What does it say about the state of co-operative federalism in Canada when all 10 provinces are supporting a legal challenge to the federal government’s Bill C-69 on the grounds that, “The federal government has unilaterally declared responsibility for all emissions regulation that overrides provincial jurisdiction” over areas such as resources?
The court battles, along with C-69 and Canada’s cumbersome regulatory processes for approving projects, have been significant hurdles to approving and completing major projects in Canada, which is very problematic for a country that has seen declining business investment and low growth projections relative to comparable countries.
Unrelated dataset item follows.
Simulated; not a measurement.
{"formula": "Sr2Cu3Ga5", "space_group": "P-4m2", "property": "orbital make-up of the electronic states", "method": {"name": "r²SCAN, with Löwdin's projections of the states", "program": "our DFT code", "known_error": "In our tests on 61 crystals, our DFT code and VASP agreed within 0.05 eV on a centre and 1 point on a share nine times in ten, but another choice of orbitals often changes a share by 10 to 60% of itself, and typically moves a centre by 0.1 eV, or by 0.3 for an early metal's d and 0.7 for a metal's p."}, "notes": ["Our DFT code projects the states on free atoms' orbitals, made orthogonal by Löwdin's method, and our own script averages over energy, so counts and shares are approximate.", "A shell's centre is the mean energy of the middle 80% of its filled states, over all its element's atoms, and its marks are the means around their 10% and 90% points. Its count includes its share of the bonds, so a formally empty shell has one too.", "Energies are from the Fermi level, and states are counted down to −12 eV, or −17 for Ga 4s and Ga 4p. A shell may have gaps between its marks, so its centre is a mean and needn't be a level. Weight in a distant band can pull a mark far out, and the centre too.", "Densities of states are of both spins, and are converged to about 5%, except beside narrow peaks and in dips. Those at the Fermi level are averaged over about 0.1 eV, so beside a steep edge they take in its tail.", "The rest of the states lies in shells that aren't named, such as most elements' outer s, or in no orbital, as between the atoms. Most metals' empty p shells aren't projected on, so their neighbours' counts and shares take in part of that weight.", "The empty d shell of Sr is projected on for the shares, and not for the counts.", "The d shell of Sr is wide enough to take in part of the neighbours' states, so its weight at the Fermi level can be too high."], "values": {"filled_shells": {"Cu 3d": {"electrons_per_atom": 9.8, "centre_eV": -3.07, "lower_mark_eV": -3.9, "upper_mark_eV": -2.0}, "Ga 4s": {"electrons_per_atom": 1.2, "centre_eV": -6.19, "lower_mark_eV": -9.3, "upper_mark_eV": -1.9}, "Ga 4p": {"electrons_per_atom": 2.4, "centre_eV": -2.87, "lower_mark_eV": -7.2, "upper_mark_eV": -0.5}}, "states_at_the_fermi_level_per_eV_per_atom": 0.33, "mean_states_per_eV_per_atom_in_ranges_from_the_fermi_level": {"−1.5 to 0 eV": 0.41, "−0.3 to 0 eV": 0.37, "0 to 0.3 eV": 0.31, "0 to 1.5 eV": 0.34}, "shares_at_the_fermi_level_percent": {"Ga 4p": 50, "Sr 4d": 21, "Ga 4s": 10, "Cu 3d": 8, "the rest": 11}, "states_at_the_fermi_level_per_eV_per_atom_of_its_element": {"Sr 4d": 0.36, "Cu 3d": 0.087, "Ga 4s": 0.066, "Ga 4p": 0.34}}, "structure": {"cell": {"a": 4.355, "c": 10.206}, "sites": [["Sr", "2g", 0, 0.5, 0.2405], ["Cu", "1a", 0, 0, 0], ["Cu", "2g", 0, 0.5, 0.8899], ["Ga", "1b", 0.5, 0.5, 0], ["Ga", "1c", 0.5, 0.5, 0.5], ["Ga", "1d", 0, 0, 0.5], ["Ga", "2g", 0, 0.5, 0.65]], "relaxed_in": "r²SCAN", "starting_structure": "a calculated one from the Alexandria database"}, "ground_state": {"method": "r²SCAN", "program": "our DFT code", "energy_above_hull_meV_per_atom": 77, "magnetic_order": "none"}, "notes_on_the_results": {"notes": ["Within 1.5 eV of the Fermi level the density of states, per eV and atom and averaged over about 0.1 eV, is highest (0.53) at the lower end of that range. Within 1.5 eV of the Fermi level it is lowest (0.25) at +0.35 eV.", "The remaining notes are on the crystal's structure and ground state.", "Another structure of this formula, one from Alexandria in space group Ibam, lies 39 meV per atom below the crystal."]}, "run_times": {"this_property": ["Our DFT code, r²SCAN single point with density of states, 2 runs (10 atoms, 256 k-points, 1,575-point k-mesh for the density of states): 36 to 47 s each on 16 vCPUs (Intel Xeon).", "Of these, the runs added for the analysis of the shells (methods run: r²SCAN) used 13 vCPU-minutes.", "Of these, the runs added for the analysis of the Fermi level (methods run: r²SCAN) used 9.6 vCPU-minutes.", "A calculation may also rest on runs that weren't added for it."]}}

As well as concern about Bill C-69, western provinces are concerned about the lack of federal support for liquified natural gas (LNG) export terminals since currently Canada’s natural gas is only sold internally or to the United States. Given the priorities to supply LNG to Europe and future energy-security needs, it is no surprise that the U.S. has seven operating LNG export terminals and three more under construction.
Canada, on the other hand, has not yet completed even one. Instead, the federal government has pushed green hydrogen, which, in August 2022, it said would be sold to energy-starved Germany, even though it is well recognized that hydrogen will not be a major source of energy for a decade or two to come. Notably, Germany later announced a 15-year contract to purchase LNG from Qatar beginning in 2026.
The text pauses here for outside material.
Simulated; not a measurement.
{"material": "amorphous In₈₁Hf₁₉ oxide", "family": "amorphous oxide semiconductors", "design": {"base": "In", "second": "Hf", "second_percent": 19, "third": null, "third_percent": 0, "fourth": null, "fourth_percent": 0}, "nominal_atomic_percent": {"Hf": 7.32, "In": 31.21, "O": 61.46}, "method": "One cell of this glass, which learned potentials quenched from the melt and DFT then relaxed. One cell's values scatter about the glass's. Springs kept the hot anions from pairing. So fast a quench leaves more disorder than a real glass has, and the composition may really crystallise or unmix. VASP then calculated the cells in r²SCAN+rVV10 at one k-point, without spin. A cell counts as relaxed if no force is over 0.15 eV/Å. A learned potential proposes how the ions follow a strain or a field, and directions in which it slides are pinned. That can leave one cell's modulus a fifth too high. The moduli are Voigt's averages, an upper bound. Neighbours are counted within 1.32 times the cation's usual distance to its three nearest anions, and their means are over the cations. The mean bond length averages each kind of bond's median. The formation energy is from the elements' crystals and molecules, whose runs had their own cutoff and k-meshes, with no correction. The electrons' responses are plain r²SCAN's. The spectrum is of independent electrons on a finer mesh, with the empty bands raised by HSE06's shift. Tauc's line is fitted where α is 30,000 to 200,000 per cm, and no gap is given where it ends well below the cells' lowest transitions. The index is at 633 nm, from ε∞ in a finite field, with that spectrum's dispersion.", "check_against_measurements": {"summary": "Against measurements on dense films and bulk glasses of oxides and oxynitrides, this method's mean error, and its root-mean-square error in a change, were: density 1% low and 5% (45 cases); Young's modulus 18% low and 21% (29 cases); index 1% high and 3% (34 cases); dielectric constant κ 3% low and 37% (76 cases); Tauc gap 13% low and 23% (31 cases, and 1 with no value). Over amorphous materials of all sorts, they were 1% high and 2% for 50 bond lengths, and 1% high and 13% for 53 coordination numbers. No formation energy or thermal conductivity was compared.", "properties": {"density": {"bar": "met", "least_change_taken_as_resolved": "12%"}, "Young's modulus": {"bar": "missed, with an error in a change of 21% (23% among films), against a bar of 11% and 64% for predicting no change", "least_change_taken_as_resolved": "26%"}, "refractive index": {"bar": "missed, with an error in a change of 4.1% among films, against a bar of 3.5% and 19% for predicting no change", "least_change_taken_as_resolved": "7%"}, "dielectric constant κ": {"bar": "missed, with an error in a change of 37% (45% among films), against a bar of 15% and 90% for predicting no change", "least_change_taken_as_resolved": "57%"}, "mean bond length": {"bar": "missed, with an error in a change of 2.7% among films, against a bar of 2% and 22% for predicting no change", "least_change_taken_as_resolved": "4%"}, "mean coordination number": {"bar": "missed, with an error in a change of 13% (15% among films), against a bar of 10% and 69% for predicting no change", "least_change_taken_as_resolved": "17%"}}}, "atoms_in_the_cell": {"Hf": 8, "In": 32, "O": 64}, "density_g_per_cm3": 7.424, "youngs_modulus_gpa": 119.333, "mean_coordination": 5.7, "mean_bond_length_angstrom": 2.144, "formation_energy_ev_per_atom": -2.219, "static_dielectric_constant": 16.574, "bulk_modulus_gpa": 115.696, "shear_modulus_gpa": 44.926, "hse06_gap_between_levels_at_gamma_ev": 2.759, "failures": [], "structure_from_the_learned_potential": {"cubic_cell_side_angstrom": 11.096, "positions_angstrom": {"Hf": [[6.336, 10.182, 10.091], [1.109, 6.385, 9.516], [5.154, 8.535, 4.91], [9.249, 9.007, 5.08], [9.03, 3.287, 5.678], [8.286, 4.347, 8.768], [5.669, 2.488, 7.553], [8.359, 7.14, 10.899]], "In": [[2.352, 6.499, 3.653], [8.686, 0.598, 8.438], [3.391, 1.216, 4.61], [1.19, 1.459, 1.304], [0.11, 0.7, 6.05], [3.027, 4.052, 6.688], [10.476, 7.203, 2.74], [2.724, 7.315, 6.839], [6.697, 2.764, 3.353], [3.019, 3.819, 10.088], [7.724, 8.032, 7.726], [9.314, 0.822, 3.286], [6.647, 0.105, 5.501], [5.065, 6.678, 8.943], [6.175, 5.239, 6.105], [3.519, 10.589, 7.335], [6.098, 4.027, 0.012], [10.848, 9.687, 0.497], [1.155, 0.687, 9.344], [0.048, 4.726, 0.756], [1.388, 9.652, 3.913], [7.222, 6.0, 3.165], [10.77, 6.195, 6.102], [4.305, 10.231, 2.165], [7.35, 9.122, 2.203], [9.044, 1.759, 0.311], [0.698, 3.668, 3.861], [0.102, 3.394, 8.571], [10.755, 9.011, 8.431], [3.929, 3.708, 2.255], [4.796, 7.039, 1.16], [2.78, 9.223, 10.178]], "O": [[4.28, 8.719, 6.783], [8.84, 8.954, 0.705], [10.371, 10.811, 9.593], [4.98, 10.552, 4.33], [7.685, 9.821, 8.639], [4.525, 1.017, 6.441], [6.047, 10.316, 1.016], [0.765, 5.573, 2.719], [1.29, 2.533, 10.382], [6.846, 0.875, 7.426], [2.217, 2.92, 5.133], [1.967, 3.045, 2.325], [10.392, 0.406, 1.444], [5.894, 6.679, 4.689], [1.685, 10.867, 0.068], [5.015, 3.542, 5.924], [2.995, 8.244, 4.509], [6.367, 8.037, 10.017], [9.589, 1.757, 6.932], [8.028, 10.295, 3.824], [7.918, 1.763, 2.033], [4.308, 2.957, 0.371], [0.665, 8.718, 2.145], [10.495, 2.95, 1.416], [9.948, 10.027, 6.798], [5.356, 8.464, 2.87], [9.333, 2.701, 9.491], [6.995, 9.085, 5.848], [9.047, 7.379, 6.281], [6.906, 7.043, 1.372], [2.556, 0.1, 2.828], [7.775, 1.738, 4.813], [4.718, 5.582, 10.659], [6.926, 6.095, 7.928], [6.216, 4.367, 2.071], [1.908, 5.386, 11.067], [7.566, 4.431, 4.491], [10.483, 2.132, 4.478], [8.551, 7.677, 3.488], [3.893, 2.983, 8.403], [6.574, 3.26, 9.264], [1.103, 1.806, 7.617], [10.234, 4.726, 4.753], [3.582, 8.669, 0.87], [10.593, 5.138, 9.769], [1.891, 5.751, 5.585], [11.078, 7.906, 4.687], [3.88, 5.752, 2.56], [9.832, 4.507, 7.297], [7.78, 5.225, 10.504], [4.482, 10.401, 9.331], [7.429, 3.623, 7.0], [4.279, 5.87, 7.129], [2.025, 10.896, 5.605], [10.592, 10.523, 4.326], [9.275, 7.614, 9.182], [7.61, 0.681, 10.304], [1.816, 10.005, 8.384], [0.687, 8.26, 10.267], [3.029, 7.373, 9.079], [1.796, 4.75, 8.331], [9.726, 6.287, 1.059], [4.747, 2.125, 3.3], [0.713, 7.304, 7.591]]}}, "structure_relaxed_by_dft": {"cubic_cell_side_angstrom": 11.107, "positions_angstrom": {"Hf": [[6.34, 10.202, 10.106], [1.097, 6.392, 9.517], [5.167, 8.546, 4.915], [9.241, 9.026, 5.087], [9.042, 3.301, 5.674], [8.306, 4.375, 8.782], [5.68, 2.502, 7.558], [8.356, 7.155, 10.918]], "In": [[2.363, 6.505, 3.647], [8.699, 0.599, 8.439], [3.396, 1.222, 4.618], [1.203, 1.449, 1.301], [0.12, 0.709, 6.055], [3.028, 4.064, 6.688], [10.489, 7.193, 2.762], [2.731, 7.322, 6.84], [6.707, 2.773, 3.354], [3.023, 3.829, 10.102], [7.738, 8.041, 7.729], [9.331, 0.824, 3.285], [6.646, 0.122, 5.509], [5.072, 6.682, 8.964], [6.189, 5.254, 6.123], [3.526, 10.601, 7.346], [6.107, 4.018, 0.014], [10.862, 9.686, 0.512], [1.172, 0.685, 9.356], [0.03, 4.732, 0.747], [1.389, 9.657, 3.929], [7.241, 6.009, 3.172], [10.791, 6.206, 6.111], [4.297, 10.236, 2.165], [7.355, 9.136, 2.212], [9.059, 1.76, 0.305], [0.703, 3.67, 3.851], [0.099, 3.39, 8.567], [10.758, 9.024, 8.445], [3.933, 3.697, 2.249], [4.803, 7.04, 1.165], [2.778, 9.217, 10.188]], "O": [[4.294, 8.732, 6.791], [8.84, 8.975, 0.698], [10.391, 10.836, 9.601], [4.983, 10.559, 4.341], [7.698, 9.825, 8.661], [4.519, 1.033, 6.457], [6.043, 10.32, 1.016], [0.772, 5.572, 2.715], [1.293, 2.536, 10.395], [6.85, 0.879, 7.44], [2.217, 2.923, 5.135], [1.977, 3.027, 2.327], [10.41, 0.403, 1.443], [5.912, 6.69, 4.695], [1.699, 10.87, 0.069], [5.028, 3.556, 5.925], [3.005, 8.248, 4.53], [6.374, 8.049, 10.048], [9.614, 1.77, 6.941], [8.035, 10.315, 3.83], [7.937, 1.782, 2.031], [4.314, 2.938, 0.363], [0.666, 8.717, 2.164], [10.505, 2.951, 1.418], [9.94, 10.043, 6.811], [5.349, 8.472, 2.876], [9.337, 2.707, 9.496], [7.012, 9.102, 5.851], [9.048, 7.38, 6.276], [6.914, 7.051, 1.381], [2.55, 0.097, 2.837], [7.793, 1.749, 4.818], [4.726, 5.579, 10.677], [6.939, 6.101, 7.956], [6.224, 4.375, 2.073], [1.896, 5.388, 11.068], [7.583, 4.437, 4.5], [10.501, 2.136, 4.481], [8.56, 7.699, 3.492], [3.906, 3.015, 8.413], [6.586, 3.292, 9.263], [1.123, 1.801, 7.627], [10.25, 4.731, 4.751], [3.581, 8.667, 0.87], [10.581, 5.144, 9.771], [1.903, 5.753, 5.579], [11.083, 7.92, 4.708], [3.881, 5.742, 2.553], [9.846, 4.519, 7.29], [7.785, 5.237, 10.523], [4.483, 10.41, 9.338], [7.45, 3.627, 7.009], [4.291, 5.882, 7.139], [2.03, 10.904, 5.616], [10.595, 10.527, 4.336], [9.284, 7.607, 9.189], [7.613, 0.687, 10.316], [1.814, 10.006, 8.392], [0.675, 8.26, 10.288], [3.03, 7.367, 9.092], [1.778, 4.762, 8.319], [9.72, 6.295, 1.077], [4.758, 2.117, 3.303], [0.716, 7.324, 7.6]]}}, "run_times": ["melt and quench on the learned potential PET-MAD-S 1.6 (with VASP's single points, to correct its pressure), 6 runs (101 to 104 atoms): 2,071 to 7,294 s each on 16 vCPUs (AMD EPYC, Intel Xeon).", "r²SCAN+rVV10 relaxation in VASP, 6 runs (101 to 104 atoms): 762 to 3,171 s each on 16 vCPUs (AMD EPYC, Intel Xeon).", "r²SCAN response to a field in VASP, 4 runs (101 to 104 atoms): 1,856 to 2,981 s each on 16 vCPUs (AMD EPYC, Intel Xeon).", "r²SCAN+rVV10 force constants in VASP, 4 runs (101 to 104 atoms): 988 to 1,413 s each on 16 vCPUs (AMD EPYC, Intel Xeon).", "r²SCAN+rVV10 elastic constants in VASP, 6 runs (101 to 104 atoms): 1,597 to 2,674 s each on 16 vCPUs (AMD EPYC).", "HSE06 levels in VASP, 4 runs (101 to 104 atoms): 301 to 575 s each on 16 vCPUs (AMD EPYC, Intel Xeon).", "r²SCAN optical spectrum in VASP, 4 runs (101 to 104 atoms): 875 to 2,599 s each on 16 vCPUs (AMD EPYC, Intel Xeon)."]}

Canada is missing a golden opportunity not only to sell more natural resources at higher prices but also potentially to reduce global emissions by replacing Chinese coal as a source of energy. Instead, the western provinces are selling their natural gas at a discounted price to the United States, which in turn exports it abroad.
Canada has had nine climate plans since 1990 and has failed to hit any of the targets in them. However, the targets, especially for oil and gas, have discouraged investment and added to the global problem of skyrocketing energy prices. Alberta should make it clear that it will participate in any realistic plans to reduce GHG emissions from the oil and gas industry so long as they do not result in production cuts, which would merely shift oil and gas production from Canada to countries with lower decarbonization standards.